But ratification hardly ended America's constitutional conversation. For the next fifty years, both ordinary Americans and statesmen like George Washington, James Madison, Alexander Hamilton, and Thomas Jefferson continued to wrestle with weighty constitutional questions, from the halls of government to the pages of newspapers. Should the nation's borders be pushed beyond its original footprint? Should America allow slavery to spread westward? Where did Indian tribes fit into the picture? Women? Free blacks? What rule should the Constitution's then-weakest branch, led for more than thirty years by Chief Justice John Marshall, play in these resolving such questions?

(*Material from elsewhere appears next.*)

GaGe₂SbTe₅ in P3m1, #156 by DFT (PBE) -> DOS near EF (about ±0.2 eV) 0.290 states/eV per atom
CdCoO2 in R-3m, +1.2% biaxial strain in the (0001) plane by DFT (PBEsol) (remark: doubtful: the average over energy may be far from the value at the Fermi level itself, and can even change the other way) -> DOS near EF (about ±0.2 eV) 1.023 states/eV per atom
indium antimonide InSb in Pmmn, #59 by WC -> DOS near EF (about ±0.2 eV) 0.444 states/eV per atom, average electron speed at the Fermi level 10.37 10⁵ m/s
WReS2Se2 in P-6m2 by DFT (LDA) -> DOS near EF (about ±0.2 eV) 0.369 states/eV per atom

In The Words That Made Us, celebrated Constitutional scholar Akhil Reed Amar tells the story of America's constitutional conversation during its first eighty years-from its birth in 1760 through the 1830s, when the last of America's early leaders died and bequeathed this boisterous and sophisticated conversation to posterity. Amar traces the threads of Constitutional discourse, uniting history and law in a vivid and sweeping narrative that seeks both to reveal this history anew and to make clear who was right and who was wrong on the biggest legal issues confronting early America.
Without proper popular understanding of the Constitution, America and the world suffer. In The Words That Made Us, Amar offers an essential history of the Constitution's formative decades and an indispensable guide for anyone seeking to understand America's Constitution and its relevance today.